◆ **PROBLEM TO SOLVE**:
Look below for the line containing "Ta2WMoN4 & P3m1" and the line containing "calcium platinum silicide"; repeat exactly those two lines and all lines between them, and nothing else.

◆ **DATA**:
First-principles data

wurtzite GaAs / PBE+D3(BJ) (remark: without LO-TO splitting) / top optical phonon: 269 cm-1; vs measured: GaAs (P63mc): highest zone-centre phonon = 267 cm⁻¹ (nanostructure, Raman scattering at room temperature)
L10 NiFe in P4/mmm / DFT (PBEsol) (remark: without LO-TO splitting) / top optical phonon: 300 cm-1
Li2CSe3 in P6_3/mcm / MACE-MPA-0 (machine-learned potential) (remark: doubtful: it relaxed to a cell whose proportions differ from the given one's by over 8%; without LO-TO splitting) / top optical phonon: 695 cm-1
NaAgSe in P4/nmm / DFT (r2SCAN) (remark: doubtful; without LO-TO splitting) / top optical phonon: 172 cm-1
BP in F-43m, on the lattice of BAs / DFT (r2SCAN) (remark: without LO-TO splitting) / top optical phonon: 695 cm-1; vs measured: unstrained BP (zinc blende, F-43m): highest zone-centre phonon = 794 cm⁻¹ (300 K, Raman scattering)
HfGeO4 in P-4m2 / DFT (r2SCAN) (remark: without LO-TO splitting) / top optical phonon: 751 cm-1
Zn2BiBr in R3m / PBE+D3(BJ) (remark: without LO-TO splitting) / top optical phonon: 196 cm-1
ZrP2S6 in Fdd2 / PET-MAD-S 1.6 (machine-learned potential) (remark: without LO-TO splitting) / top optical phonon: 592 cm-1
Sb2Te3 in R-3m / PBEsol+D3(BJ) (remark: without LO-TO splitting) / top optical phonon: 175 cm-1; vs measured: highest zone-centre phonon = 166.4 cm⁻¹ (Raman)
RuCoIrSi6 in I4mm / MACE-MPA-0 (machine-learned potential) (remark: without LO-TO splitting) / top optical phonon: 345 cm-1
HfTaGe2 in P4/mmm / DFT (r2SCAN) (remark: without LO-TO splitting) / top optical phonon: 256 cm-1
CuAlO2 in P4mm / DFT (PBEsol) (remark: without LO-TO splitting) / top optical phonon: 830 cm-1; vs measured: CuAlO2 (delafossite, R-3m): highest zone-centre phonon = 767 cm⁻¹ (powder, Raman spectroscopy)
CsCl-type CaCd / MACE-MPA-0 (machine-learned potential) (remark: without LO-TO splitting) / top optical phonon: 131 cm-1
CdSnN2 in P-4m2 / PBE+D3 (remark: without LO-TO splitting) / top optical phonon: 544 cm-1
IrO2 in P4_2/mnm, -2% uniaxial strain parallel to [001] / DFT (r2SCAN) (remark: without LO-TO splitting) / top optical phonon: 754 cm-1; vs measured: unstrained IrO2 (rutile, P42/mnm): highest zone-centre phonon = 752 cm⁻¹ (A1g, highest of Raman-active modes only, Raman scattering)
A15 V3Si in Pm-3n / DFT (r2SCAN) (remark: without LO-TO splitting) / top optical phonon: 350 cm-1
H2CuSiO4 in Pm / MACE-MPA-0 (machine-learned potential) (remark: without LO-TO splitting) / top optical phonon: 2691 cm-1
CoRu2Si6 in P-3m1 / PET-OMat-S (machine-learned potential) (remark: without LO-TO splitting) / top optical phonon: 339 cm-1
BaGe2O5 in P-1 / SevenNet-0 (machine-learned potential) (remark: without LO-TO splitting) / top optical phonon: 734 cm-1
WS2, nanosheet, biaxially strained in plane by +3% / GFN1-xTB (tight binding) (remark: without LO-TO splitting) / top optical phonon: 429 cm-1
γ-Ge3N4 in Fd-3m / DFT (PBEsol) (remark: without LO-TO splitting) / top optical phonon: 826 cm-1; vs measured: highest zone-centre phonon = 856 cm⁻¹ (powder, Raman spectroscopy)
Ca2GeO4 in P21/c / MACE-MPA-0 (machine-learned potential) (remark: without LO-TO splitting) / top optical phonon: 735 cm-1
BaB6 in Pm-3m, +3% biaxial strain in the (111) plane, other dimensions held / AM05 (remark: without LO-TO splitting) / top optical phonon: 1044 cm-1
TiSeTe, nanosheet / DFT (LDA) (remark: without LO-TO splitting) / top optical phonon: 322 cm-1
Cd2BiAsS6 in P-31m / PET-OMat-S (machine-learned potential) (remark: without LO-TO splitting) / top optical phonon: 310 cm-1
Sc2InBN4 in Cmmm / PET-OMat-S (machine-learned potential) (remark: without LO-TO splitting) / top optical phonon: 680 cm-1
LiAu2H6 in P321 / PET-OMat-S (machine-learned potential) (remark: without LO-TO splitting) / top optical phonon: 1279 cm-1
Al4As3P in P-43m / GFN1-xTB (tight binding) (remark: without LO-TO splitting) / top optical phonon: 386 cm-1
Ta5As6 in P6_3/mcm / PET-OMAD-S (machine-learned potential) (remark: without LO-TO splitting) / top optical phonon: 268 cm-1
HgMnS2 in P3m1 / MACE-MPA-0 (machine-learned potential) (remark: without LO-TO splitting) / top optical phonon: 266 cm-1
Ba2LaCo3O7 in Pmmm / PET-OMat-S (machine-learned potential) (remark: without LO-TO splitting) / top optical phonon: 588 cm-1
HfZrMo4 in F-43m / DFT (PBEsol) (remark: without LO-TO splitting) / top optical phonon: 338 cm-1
==
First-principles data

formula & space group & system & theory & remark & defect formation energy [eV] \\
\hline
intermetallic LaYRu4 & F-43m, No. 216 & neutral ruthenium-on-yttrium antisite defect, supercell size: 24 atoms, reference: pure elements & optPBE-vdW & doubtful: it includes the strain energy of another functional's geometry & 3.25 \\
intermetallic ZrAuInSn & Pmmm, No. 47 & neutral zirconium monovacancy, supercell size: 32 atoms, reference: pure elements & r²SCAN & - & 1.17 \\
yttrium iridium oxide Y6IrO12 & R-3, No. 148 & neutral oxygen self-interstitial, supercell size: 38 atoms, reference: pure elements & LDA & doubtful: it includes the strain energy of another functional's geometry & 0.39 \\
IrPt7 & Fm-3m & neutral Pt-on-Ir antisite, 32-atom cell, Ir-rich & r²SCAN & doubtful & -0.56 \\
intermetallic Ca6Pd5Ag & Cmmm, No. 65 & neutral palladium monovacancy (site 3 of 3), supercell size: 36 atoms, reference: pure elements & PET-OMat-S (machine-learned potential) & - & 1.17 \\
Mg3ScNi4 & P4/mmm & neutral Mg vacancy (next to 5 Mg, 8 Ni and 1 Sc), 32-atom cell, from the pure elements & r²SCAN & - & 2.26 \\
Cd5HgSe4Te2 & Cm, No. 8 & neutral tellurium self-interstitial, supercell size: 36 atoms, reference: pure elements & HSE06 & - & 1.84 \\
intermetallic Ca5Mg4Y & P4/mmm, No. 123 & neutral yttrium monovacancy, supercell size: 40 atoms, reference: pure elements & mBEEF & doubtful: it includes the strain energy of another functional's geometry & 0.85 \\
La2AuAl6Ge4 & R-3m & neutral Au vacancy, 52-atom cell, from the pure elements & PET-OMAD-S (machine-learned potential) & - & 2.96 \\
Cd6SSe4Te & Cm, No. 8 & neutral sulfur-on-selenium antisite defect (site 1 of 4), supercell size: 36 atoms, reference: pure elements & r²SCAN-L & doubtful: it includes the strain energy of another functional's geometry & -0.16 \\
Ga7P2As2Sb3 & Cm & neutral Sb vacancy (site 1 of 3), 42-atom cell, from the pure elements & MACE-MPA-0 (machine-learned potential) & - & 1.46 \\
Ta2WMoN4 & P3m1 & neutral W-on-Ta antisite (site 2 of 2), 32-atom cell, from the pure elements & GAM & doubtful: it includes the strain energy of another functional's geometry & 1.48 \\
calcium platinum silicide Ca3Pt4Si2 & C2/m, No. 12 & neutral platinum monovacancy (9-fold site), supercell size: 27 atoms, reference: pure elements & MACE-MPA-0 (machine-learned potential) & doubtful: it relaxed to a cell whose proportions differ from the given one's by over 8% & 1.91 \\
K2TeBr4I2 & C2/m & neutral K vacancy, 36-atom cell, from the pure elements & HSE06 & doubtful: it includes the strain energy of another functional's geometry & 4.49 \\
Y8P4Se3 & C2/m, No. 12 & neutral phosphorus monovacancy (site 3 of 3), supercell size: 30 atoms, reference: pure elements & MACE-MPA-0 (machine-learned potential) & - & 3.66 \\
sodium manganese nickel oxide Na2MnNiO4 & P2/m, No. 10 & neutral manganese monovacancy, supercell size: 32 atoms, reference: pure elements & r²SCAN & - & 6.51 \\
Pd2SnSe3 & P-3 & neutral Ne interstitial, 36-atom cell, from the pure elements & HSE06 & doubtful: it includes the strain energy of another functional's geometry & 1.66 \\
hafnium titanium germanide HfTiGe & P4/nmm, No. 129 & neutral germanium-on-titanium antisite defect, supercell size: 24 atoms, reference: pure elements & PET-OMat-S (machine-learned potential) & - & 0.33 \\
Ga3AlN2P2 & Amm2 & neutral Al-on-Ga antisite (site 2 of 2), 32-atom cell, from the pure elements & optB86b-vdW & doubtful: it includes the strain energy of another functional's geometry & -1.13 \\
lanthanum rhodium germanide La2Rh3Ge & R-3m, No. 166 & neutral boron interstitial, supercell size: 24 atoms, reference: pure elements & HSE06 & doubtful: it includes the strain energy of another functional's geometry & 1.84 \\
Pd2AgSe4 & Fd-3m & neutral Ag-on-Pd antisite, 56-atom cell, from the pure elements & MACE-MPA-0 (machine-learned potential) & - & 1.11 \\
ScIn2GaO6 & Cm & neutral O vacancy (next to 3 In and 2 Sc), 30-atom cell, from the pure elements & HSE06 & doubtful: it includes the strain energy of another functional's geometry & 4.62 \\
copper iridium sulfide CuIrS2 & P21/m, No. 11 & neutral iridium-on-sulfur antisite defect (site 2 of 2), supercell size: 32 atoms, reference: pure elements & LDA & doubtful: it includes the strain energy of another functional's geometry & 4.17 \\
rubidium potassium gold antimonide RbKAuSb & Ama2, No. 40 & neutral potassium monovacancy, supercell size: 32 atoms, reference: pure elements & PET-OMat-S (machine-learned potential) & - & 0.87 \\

◆ **RESPONSE TO THE TASK**:
Ta2WMoN4 & P3m1 & neutral W-on-Ta antisite (site 2 of 2), 32-atom cell, from the pure elements & GAM & doubtful: it includes the strain energy of another functional's geometry & 1.48 \\
calcium platinum silicide Ca3Pt4Si2 & C2/m, No. 12 & neutral platinum monovacancy (9-fold site), supercell size: 27 atoms, reference: pure elements & MACE-MPA-0 (machine-learned potential) & doubtful: it relaxed to a cell whose proportions differ from the given one's by over 8% & 1.91 \\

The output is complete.